The US could further kneecap the Iranian-Chinese segment of the “Axis of Autocrats” by sanctioning Iranian tankers that evade export sanctions and ship oil to China. Properly enforced, sanctions could stop the flow of Iranian oil to China in days.
Israel could also destroy those tankers with limited air strikes. Russia now sells roughly half of its oil to China, and reopening Western energy markets to Russia would also serve the purpose of driving a wedge between Russia and China.
On a parallel track, as Gur notes, Saudi Arabia wants a Senate-ratified security defense pact with the US, together with an Israeli economic partnership in order to advance its Vision 2030 goals of moving the Saudi economy away from oil-export dependence.
The Saudis want this security deal badly enough to promise Trump $1.4 trillion worth of investments in the next four years. The moderate Arab states surely see a better future here, and therein lies the real possibility, if not likelihood, of a profound, pro-Western, pro-peace reformation of the Middle East.
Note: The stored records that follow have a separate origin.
Simulation summary

We ran HSE12s on the CaCoNi2Ga4 (11-20) surface (R-3m) (slab thickness = 4.0 Å) and found that its N(E) within ~0.2 eV of EF is 0.523 states/eV per atom.
When the Ta3Te4 (0001) surface (P6_3/m) (slab thickness = 8.9 Å) is calculated with HSE06, the N(E) within ~0.2 eV of EF is 0.377 states/eV per atom.
We ran HSE06 on the Pt2Sn3 (10-11) surface (R-3c) (slab thickness = 5.6 Å) and found that its N(E) within ~0.2 eV of EF is 0.376 states/eV per atom.
We ran HSE06 on Pd2InGa (P4/mmm) and found that its N(E) within ~0.2 eV of EF is 0.289 states/eV per atom and its average vF is 9.812 10⁵ m/s.
We ran HSE12s on the (10-10) surface of NbV2 (P63/mmc) (8.7 Å film) and found that its N(E) within ~0.2 eV of EF is 0.780 states/eV per atom.
When Au3Ag2CuIn2 (Cm) is calculated with vdW-DF3-opt1, the N(E) within ~0.2 eV of EF is 0.283 states/eV per atom.
We ran HSE06 on the W4Mo3 (001) surface (C2/m) (slab thickness = 5.2 Å) and found that its N(E) within ~0.2 eV of EF is 0.952 states/eV per atom.
When the (010) surface of CoSi (P21/c) (8.7 Å film) is calculated with PBEsol, the N(E) within ~0.2 eV of EF is 0.556 states/eV per atom.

Does this mean the US air and naval in the region is just for show? Not by any means. It’s still a necessary club.
Iran sponsored genocidal attacks on innocent Israeli civilians through Hamas, Hezbollah, and the Houthis and launched missile attacks against Israel in April and October of 2024.
There is no law of war that says Israel can’t respond by taking out Iran’s nuclear, energy, shipping, and drone operations, particularly if disarmament talks with Iran fail.
Israel has the military power, agility, and skill to strike on its own if Trump gives the green light, which he certainly will if negotiations fail. Fears about an Israeli attack on Iran’s energy sector and its impact on the global economy are greatly exaggerated; nearly all of Iran’s 1.6 million barrels a day of exports go to one buyer — China.
If Iran wants peace, then the Trump administration should insist not only on complete, verifiable denuclearization but also that Iran’s surrogate armies all lay down their arms. Iran knows it’s a paper tiger — despised by 80% of its own people, sitting on a failed economy, and regarded by the rest of the world as an outdated genocidal jihadist.
However, not a shot need be fired if the regime agrees to true peace and disarmament.
And regardless of the success of the talks, a bigger change is likely underway, given Trump’s rejection of the failed Obama/Biden appeasement strategy and his vision for a regional reformation.
If Trump can rupture the Axis of the Autocrats and pave the way for a new pro-Western alliance with Saudi Arabia, Israel and the many other moderate Arab states who would buy futures in this forward-looking vision, then we could soon witness the biggest chance for lasting peace in Middle East that we have ever seen in our lifetimes (are you listening, Nobel Committee?).